Howdy everyone... About a month ago, I told you that Natalie Portman had signed on to star in The Other Boleyn Girl, where she will play the most infamous of all of King Henry VII's ex-wives, Anne Boleyn.

The film will focus on the two Boleyn sisters, Anne and Mary, who are competing for Henry's affections and place on the Queen's throne.  Anne of course, was the winner of that little contest, and we all know what happened to her.  Yes, gold-digging is certainly a lot safer these days... just ask Anna Nicole Smith.

According to Variety, Scarlett Johansson, every fanboy's favorite fantasy girl attached to a perfect pair of breasts (the position formerly held by Winona Ryder), has joined the cast as Mary, the lucky girl who has a good head on her shoulders, and gets to stay that way.

Enjoy the picture, boys!

dougieonline's picture
I demand a physical transformation for Bana...

..because this will be set when Henry is hitting 40, or around there, when he was already a bit of a b*st*rd, and by the year Anne was executed was starting to look like he does in the history books. Interesting/gruesome fact about Henry; He was being transported from the Palace of Whitehall to Windsor Castle to be buried, and the particularly hot weather one day caused the huge, syphilitic, ulcerated, bloated body of the King to explode, showering mourners and passing peasants.
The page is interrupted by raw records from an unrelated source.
Estimated by a model fitted to DFT

According to ML-predicted hybrid DFT (HSE06), the Ba_Zr-In_Zr complex in HfZrO₄ in Pc, monoclinic (an ordered alloy) has a binding energy (EF = Ev + Eg/2, positive means attraction) of -0.16 eV.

Surrogate-model predictions

Compound, Symmetry, Case, Functional, Remark, Result
beta-trisilicon tetranitride, -, Ca_Si–Vac_Si center, ML-DFT-HSE06, shallow levels aren't counted, transition level ε(-4/-5) measured down from the CBM 2.01 eV
elemental silicon, -, Cl_i–Mn_i center, ML-estimated DFT-HSE06, shallow levels aren't counted, transition level ε(+1/0) measured from the VBM 0.75 eV
indium(III) phosphide, -, Cl_P–P_i center, ML-DFT-HSE06, -, pair binding energy for (Cl_P–P_i)^{+2} formed from Cl_P^{+2} + P_i^{0} (energy released on pairing) 0.39 eV
β-Ga2O3, C2/m, As on O's site next to Cu on Ga's site, ML-estimated DFT-HSE06, -, pair binding energy for EF at midgap (energy released on pairing) 2.48 eV
cubic yttrium(III) oxide, Ia-3, "migration of the Nb interstitial, bixbyite, q=+2", ML-predicted DFT-r2SCAN, -, migration barrier 2.24 eV
2H-tungsten disulphide, -, Ge_W–Se_S center, ML-estimated DFT-HSE06, -, pair binding energy for neutral defects (energy released on pairing) -0.08 eV
monoclinic HfO2, P21/c, P on Hf's site next to Sn on Hf's site, surrogate DFT-HSE06, shallow levels aren't counted, transition level ε(+1/-1) measured from the VBM 4.03 eV
3C-carborundum, -, B_Si–Sn_Si center, surrogate DFT-HSE06, -, pair binding energy for (B_Si–Sn_Si)^{-1} formed from B_Si^{-1} + Sn_Si^{0} (energy released on pairing) 0.14 eV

Back on topic though, I quite like that casting for the Boleyn sisters.

Nina Kincaid's picture
Apocryphal?

I had read that Henry's body was ravaged by dogs in the night... whether his coffin burst and the dogs got at him, or whether his body burst and the dogs tore at the coffin to get at him, I don't know.

seekshelter's picture
screw day of the dead

what dougie just described would make a much better zombie movie. henry gets up and starts trawling for brains and the bolen sisters gotta save the day... oh... thats why i dont write history books. i was in this class once. we had to write these really really long reports on laws or something dumb. i thought "she or anyone else isnt going to read all of these"... so.. right in the middle i wrote in a bunch of nonsense about congress having bizarre rituals where they danced a jig and threw pies in each others faces.... among other things. turned it in... and got an A!

dougieonline's picture
hmmm

I prefer my story, and I trust my source, but I wouldn't mind finding middle ground. Perhaps dogs ate him during the night, and then they exploded! That would be a film!

seekshelter's picture
maybe they were zombie dogs...

...

Nina Kincaid's picture
You're on to something, Dougie

How about Alien R., where the dogs eat Henry, who is carrying an Alien seed in him, and the dog eats it, and then explodes as the little Alien/Tudor hybrid comes bursting out of its chest?  The Alien then goes on to become England's greatest ruler...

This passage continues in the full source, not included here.